One-stop shopping is a concept everybody knows from the retail world. For Komatsu this same idea is the key to getting more customers to engage with GPS/GNSS earthmoving technology.
Last week at its Cartersville, Georgia demonstration facility, Komatsu unveiled a program it calls “Smart Construction.” And though it shares the name of Komatsu’s radical drone-assisted, automated equipment service launched last year in Japan, the U.S. version of Smart Construction is basically a one-stop service to bolster the company’s intelligent Machine Control lineup, offering comprehensive training and support for anything and everything related to GPS/GNSS earthmoving operations.

Alongside its demonstration of Smart Construction, Komatsu introduced an expansion of their GPS/GNSS-ready machines, which now includes six intelligent control dozers and three excavators. For more on the dozers—including a fully-autonomous, remote control dozer—see our article here. To read about the GPS/GNSS controlled excavators, see this.
At the heart of Komatsu’s Smart Construction strategy is a new type of dealer employee—the TSE or technical solutions specialist—and its expanding line of intelligent control machines.
With a single phone call to your Komatsu TSE you can arrange for a demonstration of a GPS/GNSS machine, acquire the GPS/GNSS factory-ready machine and peripheral hardware (base stations, rovers, etc.), have the TSE to set up your first jobsite and get training for your operators. The TSE’s can also help you with trouble shooting, give you recommendations for best practices, get your site plans digitized for import into the machine monitors and even get an aerial survey of your site using drones/UAVs (unmanned aerial vehicles).
“If you are new to machine control, you don’t just need a machine,” says Jason Anetsberger, senior product manager. “You need data in that machine. Maybe you need a base station and rover, and a trained operator. In our model of support, all this is just a single phone call away. We’ll take you from being a non-user of machine control technology all the way to having a full set up without having to purchase any additional product or hire additional staff.”
The TSE service and support model can also be used when you need to rent an intelligent control machine or set up a GPS/GNSS site far from your home base.
We spoke with Bruce McKown, a TSE and business manager for Komatsu dealer Midlantic Machinery. You can get a better idea of a TSE’s day-to-day and training in the above video.

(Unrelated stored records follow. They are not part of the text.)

Relaxed structures: Pd3Co

Biaxial strain was applied to Pd3Co in the (0001) plane. Positive strain is tensile. The atoms and the rest of the lattice relaxed, so that the only stress is the imposed one.

Pd3Co (P63/mmc), spin-polarized, relaxed in PBEsol (VASP):
{"group": "P6_3/mmc", "cell": {"a": 5.383, "c": 4.381}, "sites": [["Co", "2c", "1/3", "2/3", 0.25], ["Pd", "6h", 0.1696, 0.3392, 0.75]]}

Pd3Co (P63/mmc), -0.75% biaxial strain in the (0001) plane, spin-polarized, relaxed in PBEsol (VASP):
{"group": "P6_3/mmc", "cell": {"a": 5.342, "c": 4.408}, "sites": [["Co", "2c", "1/3", "2/3", 0.25], ["Pd", "6h", 0.1693, 0.3387, 0.75]]}

Pd3Co (P63/mmc), +0.75% biaxial strain in the (0001) plane, spin-polarized, relaxed in PBEsol (VASP):
{"group": "P6_3/mmc", "cell": {"a": 5.423, "c": 4.352}, "sites": [["Co", "2c", "1/3", "2/3", 0.25], ["Pd", "6h", 0.1699, 0.3398, 0.75]]}

Pd3Co (P63/mmc), +1.5% biaxial strain in the (0001) plane, spin-polarized, relaxed in PBEsol (VASP):
{"group": "P6_3/mmc", "cell": {"a": 5.463, "c": 4.323}, "sites": [["Co", "2c", "1/3", "2/3", 0.25], ["Pd", "6h", 0.1702, 0.3405, 0.75]]}

Pd3Co (P63/mmc), +1.5% biaxial strain in the (0001) plane, other dimensions held, spin-polarized, relaxed in PBEsol (VASP):
{"group": "P6_3/mmc", "cell": {"a": 5.463, "c": 4.38}, "sites": [["Co", "2c", "1/3", "2/3", 0.25], ["Pd", "6h", 0.17, 0.34, 0.75]]}

Relaxed structures: MgVO3

Biaxial strain was applied to MgVO3 in the (010) plane. Positive strain is tensile. The atoms and the rest of the lattice relaxed, so that the only stress is the imposed one.

MgVO3 (Cmcm), spin-polarized, relaxed in WC (GPAW):
{"group": "Cmcm", "cell": {"a": 5.252, "b": 10.147, "c": 5.236}, "sites": [["Mg", "4c", 0, 0.0755, 0.25], ["O", "4c", 0, 0.2676, 0.25], ["O", "8e", 0.2372, 0.5, 0], ["V", "4c", 0, 0.4299, 0.25]]}

MgVO3 (Cmcm), -1% biaxial strain in the (010) plane, spin-polarized, relaxed in r2SCAN (VASP):
{"group": "Cmcm", "cell": {"a": 5.195, "b": 10.196, "c": 5.173}, "sites": [["Mg", "4c", 0, 0.0764, 0.25], ["O", "4c", 0, 0.2657, 0.25], ["O", "8e", 0.2387, 0.5, 0], ["V", "4c", 0, 0.4284, 0.25]]}

MgVO3 (Cmcm), -1% biaxial strain in the (010) plane, spin-polarized, relaxed in PBEsol (VASP):
{"group": "Cmcm", "cell": {"a": 5.183, "b": 10.232, "c": 5.167}, "sites": [["Mg", "4c", 0, 0.0779, 0.25], ["O", "4c", 0, 0.2671, 0.25], ["O", "8e", 0.2378, 0.5, 0], ["V", "4c", 0, 0.4291, 0.25]]}

MgVO3 (Cmcm), -2% biaxial strain in the (010) plane, spin-polarized, relaxed in r2SCAN (VASP):
{"group": "Cmcm", "cell": {"a": 5.142, "b": 10.281, "c": 5.121}, "sites": [["Mg", "4c", 0, 0.0783, 0.25], ["O", "4c", 0, 0.2658, 0.25], ["O", "8e", 0.2394, 0.5, 0], ["V", "4c", 0, 0.4274, 0.25]]}

MgVO3 (Cmcm), -2% biaxial strain in the (010) plane, spin-polarized, relaxed in PBEsol (VASP):
{"group": "Cmcm", "cell": {"a": 5.13, "b": 10.321, "c": 5.115}, "sites": [["Mg", "4c", 0, 0.08, 0.25], ["O", "4c", 0, 0.2673, 0.25], ["O", "8e", 0.2386, 0.5, 0], ["V", "4c", 0, 0.4281, 0.25]]}

MgVO3 (Cmcm), -3% biaxial strain in the (010) plane, spin-polarized, relaxed in r2SCAN (VASP):
{"group": "Cmcm", "cell": {"a": 5.09, "b": 10.367, "c": 5.069}, "sites": [["Mg", "4c", 0, 0.0802, 0.25], ["O", "4c", 0, 0.2659, 0.25], ["O", "8e", 0.2401, 0.5, 0], ["V", "4c", 0, 0.4264, 0.25]]}

MgVO3 (Cmcm), -3% biaxial strain in the (010) plane, spin-polarized, relaxed in PBEsol (VASP):
{"group": "Cmcm", "cell": {"a": 5.078, "b": 10.407, "c": 5.063}, "sites": [["Mg", "4c", 0, 0.0821, 0.25], ["O", "4c", 0, 0.2675, 0.25], ["O", "8e", 0.2395, 0.5, 0], ["V", "4c", 0, 0.4273, 0.25]]}

MgVO3 (Cmcm), -3% biaxial strain in the (010) plane, spin-polarized, relaxed in WC (GPAW):
{"group": "Cmcm", "cell": {"a": 5.094, "b": 10.408, "c": 5.079}, "sites": [["Mg", "4c", 0, 0.0819, 0.25], ["O", "4c", 0, 0.2681, 0.25], ["O", "8e", 0.2397, 0.5, 0], ["V", "4c", 0, 0.4272, 0.25]]}

MgVO3 (Cmcm), -3% biaxial strain in the (010) plane, other dimensions held, spin-polarized, relaxed in r2SCAN (VASP):
{"group": "Cmcm", "cell": {"a": 5.09, "b": 10.111, "c": 5.069}, "sites": [["Mg", "4c", 0, 0.0767, 0.25], ["O", "4c", 0, 0.2634, 0.25], ["O", "8e", 0.2402, 0.5, 0], ["V", "4c", 0, 0.4268, 0.25]]}

MgVO3 (Cmcm), -3% biaxial strain in the (010) plane, other dimensions held, spin-polarized, relaxed in PBEsol (VASP):
{"group": "Cmcm", "cell": {"a": 5.078, "b": 10.144, "c": 5.063}, "sites": [["Mg", "4c", 0, 0.0782, 0.25], ["O", "4c", 0, 0.2648, 0.25], ["O", "8e", 0.2394, 0.5, 0], ["V", "4c", 0, 0.4275, 0.25]]}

Komatsu designed its machine control systems to issue data and reports via Komtrax, the company’s telematics system. “Instead of waiting for someone to drive out to your site to troubleshoot a problem, the TSEs can remotely connect with any of these intelligent machines and solve the problem,” says Anetsberger. The machines come with a cellular modem as standard, and your TSEs can review data about your usage patterns and make recommendations on how to optimize your use of 2D and 3D GPS/GNSS.

TSEs are dealer employees, and the company started training and putting them into the field in 2013 with the introduction of its first intelligent control dozer. Today, dealers must have a TSE on board to sell Komatsu’s intelligent machines. “It takes more than just product to make this work,” says Peter Robson, director of Intelligent Machine Control.
The TSEs combine construction and machine knowledge with three weeks of initial training on technology and 2D and 3D machine control operations, says Robson. That’s followed by advanced training and continuing education, including a lot of informal networking with other TSEs.
In the past when technology was sold and supported by the aftermarket, the experts tended to be independent and isolated from each other, Robson says. But Komatsu’s TSEs have created their own network and regularly compare notes and help each other find solutions via conference calls, he says.